Extra Credit: You will absolutely marvel at the casting. Somehow they found teenage boys that look exactly like the female leads if they happened to suddenly be transformed into boys. And all six of them are likeable actors. It's the best "same person. different sex" casting of all time after Tilda Swinton and Tilda Swinton in Orlando

Would you want to go to school here? Well their well funded high school has great grounds and is big enough that even if you're unpopular you can have your little tight knit circle to hang with. But the bullying shit is out of control, and and the gym teacher actively sucks, basically telling the girls to grow a pair when they're distressed at the escalating torments.

GRANNY'S DANCING ON THE TABLE
Report Card: This strange film is a bifurcated affair. One half is an hypnotic stop-motion family history (or tall tales) of twin sister refugees who took much different paths in the world, one becoming a caregiver shut out, the other a wild bohemian prostitute.

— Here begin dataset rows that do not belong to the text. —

Relaxed surfaces of VMoN2 (P-6m2)

Miller indices refer to the conventional cell with roughly a = 2.8 Å, c = 5.5 Å. A slab's termination, or an adsorbate's site, needn't be the most stable one. Unless it was free, the lattice is the bulk crystal's, which may come from another functional.

A (10-10) slab (6 Mo, 12 N and 6 V atoms), relaxed in r2SCAN with the first 8 atoms held:
24
Lattice="2.8077 0 0 0 5.4513 0 0 0 27.5484" pbc="T T F"
V 0 0 12.153
Mo 0 2.726 12.153
N 1.404 1.315 12.964
N 1.404 4.137 12.964
V 1.404 0 14.585
Mo 1.404 2.726 14.585
N 0 1.315 15.395
N 0 4.137 15.395
Mo 0 2.726 7.341
V 0 0 7.439
N 1.404 1.306 8.069
N 1.404 4.145 8.069
V 1.404 0 9.729
Mo 1.404 2.726 9.695
N 0 1.325 10.53
N 0 4.127 10.53
V 0 0 17.013
Mo 0 2.726 17.028
N 1.404 1.319 17.807
N 1.404 4.132 17.807
V 1.404 0 19.446
Mo 1.404 2.726 19.476
N 0 1.339 20.103
N 0 4.112 20.103

A (10-11) slab (7 Mo, 14 N and 7 V atoms), relaxed in r2SCAN with the first 12 atoms held:
28
Lattice="2.8077 0 0 1.4039 5.969 0 0 0 29.219" pbc="T T F"
Mo 2.808 0.508 11.731
N 2.808 4.858 11.897
V 2.808 2.997 12.842
N 1.404 1.467 13.046
Mo 2.808 5.487 13.952
N 1.404 3.868 14.117
V 1.404 2.007 15.062
N 2.808 0.476 15.267
Mo 1.404 4.496 16.173
N 2.808 2.877 16.338
V 2.808 1.016 17.283
N 2.808 5.455 17.488
Mo 2.808 2.378 7.358
N 1.404 0.885 7.549
V 2.808 4.981 8.435
N 1.404 3.51 8.512
Mo 1.404 1.507 9.5
N 1.404 5.859 9.696
V 1.404 3.986 10.602
N 2.808 2.47 10.818
Mo 2.808 3.485 18.419
N 1.404 1.892 18.575
V 1.404 0.055 19.471
N 1.404 4.458 19.662
Mo 1.404 2.506 20.698
N 2.808 0.857 20.776
V 1.404 4.999 21.55
N 2.808 3.647 21.797

A (10-12) slab (7 Mo, 14 N and 7 V atoms), relaxed in r2SCAN with the first 12 atoms held:
28
Lattice="2.8077 0 0 0 7.3053 0 0 0 25.8014" pbc="T T F"
N 1.404 4.509 10.919
N 0 0.929 10.983
V 1.404 2.449 11.253
Mo 0 6.102 11.253
N 0 2.891 12.733
N 1.404 6.615 12.798
V 0 0.83 13.068
Mo 1.404 4.483 13.068
N 1.404 1.272 14.548
N 0 4.996 14.612
Mo 0 2.864 14.882
V 1.404 6.517 14.882
N 1.404 0.511 7.365
N 0 4.24 7.462
Mo 0 2.01 7.643
V 1.404 5.6 7.731
N 0 6.138 9.136
N 1.404 2.557 9.16
Mo 1.404 0.434 9.404
V 0 4.068 9.418
N 1.404 3.357 16.406
N 0 6.947 16.376
Mo 1.404 1.232 16.725
V 0 4.909 16.695
N 0 1.714 18.209
N 1.404 5.272 18.153
V 1.404 3.324 18.412
Mo 0 6.873 18.465

A (20-21) slab (9 Mo, 18 N and 9 V atoms), relaxed in r2SCAN with the first 14 atoms held:
36
Lattice="2.8077 0 0 1.4039 11.1705 0 0 0 25.1713" pbc="T T F"
N 2.808 3.332 10.762
Mo 1.404 7.452 10.85
N 2.808 5.898 11.334
V 1.404 10.112 11.443
N 2.808 8.652 11.948
Mo 2.808 1.602 12.037
N 1.404 0.048 12.52
V 2.808 4.262 12.63
N 1.404 2.802 13.135
Mo 2.808 6.922 13.223
N 1.404 5.369 13.707
V 2.808 9.583 13.816
N 1.404 8.123 14.321
Mo 1.404 1.072 14.41
Mo 2.808 2.547 7.389
N 1.404 1.122 7.861
V 2.808 5.252 8.021
N 1.404 3.836 8.347
Mo 2.808 7.967 8.577
N 1.404 6.409 8.922
V 2.808 10.667 9.103
N 1.404 9.26 9.503
Mo 1.404 2.13 9.669
N 2.808 0.594 10.178
V 1.404 4.782 10.258
N 1.404 10.694 14.873
V 1.404 3.766 14.96
N 2.808 2.275 15.433
Mo 1.404 6.402 15.667
N 2.808 4.805 16.079
V 1.404 9.059 16.191
N 2.808 7.606 16.577
Mo 2.808 0.546 16.799
N 2.808 10.255 17.124
V 2.808 3.154 17.198
N 1.404 1.922 17.654

A (20-23) slab (11 Mo, 22 N and 11 V atoms), relaxed in r2SCAN with the first 16 atoms held:
44
Lattice="2.8077 0 0 1.4039 13.1179 0 0 0 25.3009" pbc="T T F"
N 2.808 1.635 10.88
V 1.404 3.179 10.938
N 2.808 11.056 11.332
Mo 1.404 12.679 11.443
N 1.404 7.518 11.891
V 2.808 9.061 11.948
N 2.808 3.82 12.342
Mo 1.404 5.444 12.453
N 1.404 0.283 12.901
V 2.808 1.826 12.959
N 1.404 9.703 13.353
Mo 2.808 11.327 13.464
N 2.808 6.166 13.912
V 1.404 7.709 13.969
N 1.404 2.468 14.363
Mo 2.808 4.092 14.474
N 1.404 0.633 7.388
Mo 2.808 2.143 7.453
N 1.404 10.304 7.955
V 2.808 11.688 8.034
N 2.808 6.598 8.369
Mo 1.404 8.124 8.437
N 1.404 3.063 8.801
V 2.808 4.533 8.936
Mo 1.404 0.919 9.404
N 1.404 12.413 9.358
N 2.808 8.874 9.861
V 1.404 10.407 9.915
N 1.404 5.186 10.328
Mo 2.808 6.812 10.406
N 1.404 12.043 14.91
V 1.404 0.499 14.977
N 2.808 8.357 15.378
Mo 1.404 9.974 15.512
N 1.404 4.808 15.871
V 2.808 6.388 15.957
N 2.808 1.068 16.389
Mo 1.404 2.722 16.571
N 2.808 10.664 16.917
V 1.404 12.274 16.889
N 1.404 6.952 17.36
Mo 2.808 8.569 17.461
N 2.808 3.631 17.833
V 1.404 5.044 17.839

The other half is the modern story of their shared young granddaughter raised in total reclusiveness by her religious father who is also a shut in. The strawberry blonde is so catatonic and pale she makes Sissy Spacek's oddball young 70s waifs seem positively extroverted and suntanned. She barely seems to exist outside of her head (i.e. the animated portion). The problem here is the balance since one half is entrancing and the other is painfully repetitive and obsessed with its own hopelessness. Animated half: B+ The Other half: C-

Extra Credit: I have a great friend who always audibly groans when the title of a movie gets worked in to the dialogue (I personally love it, though, in part from the reaction it provokes in him). Anxiously awaited the moment, did I. But the awesome title only shows up in visual form during the end credits. Worth the wait.

Would you want to go to school here: Insert that Mean Girls joke about home-schooled religious nutjobs. So, emphatically NO. Plus the teacher is your father and his idea of detention and lunch plan are shudder-worthy cruel.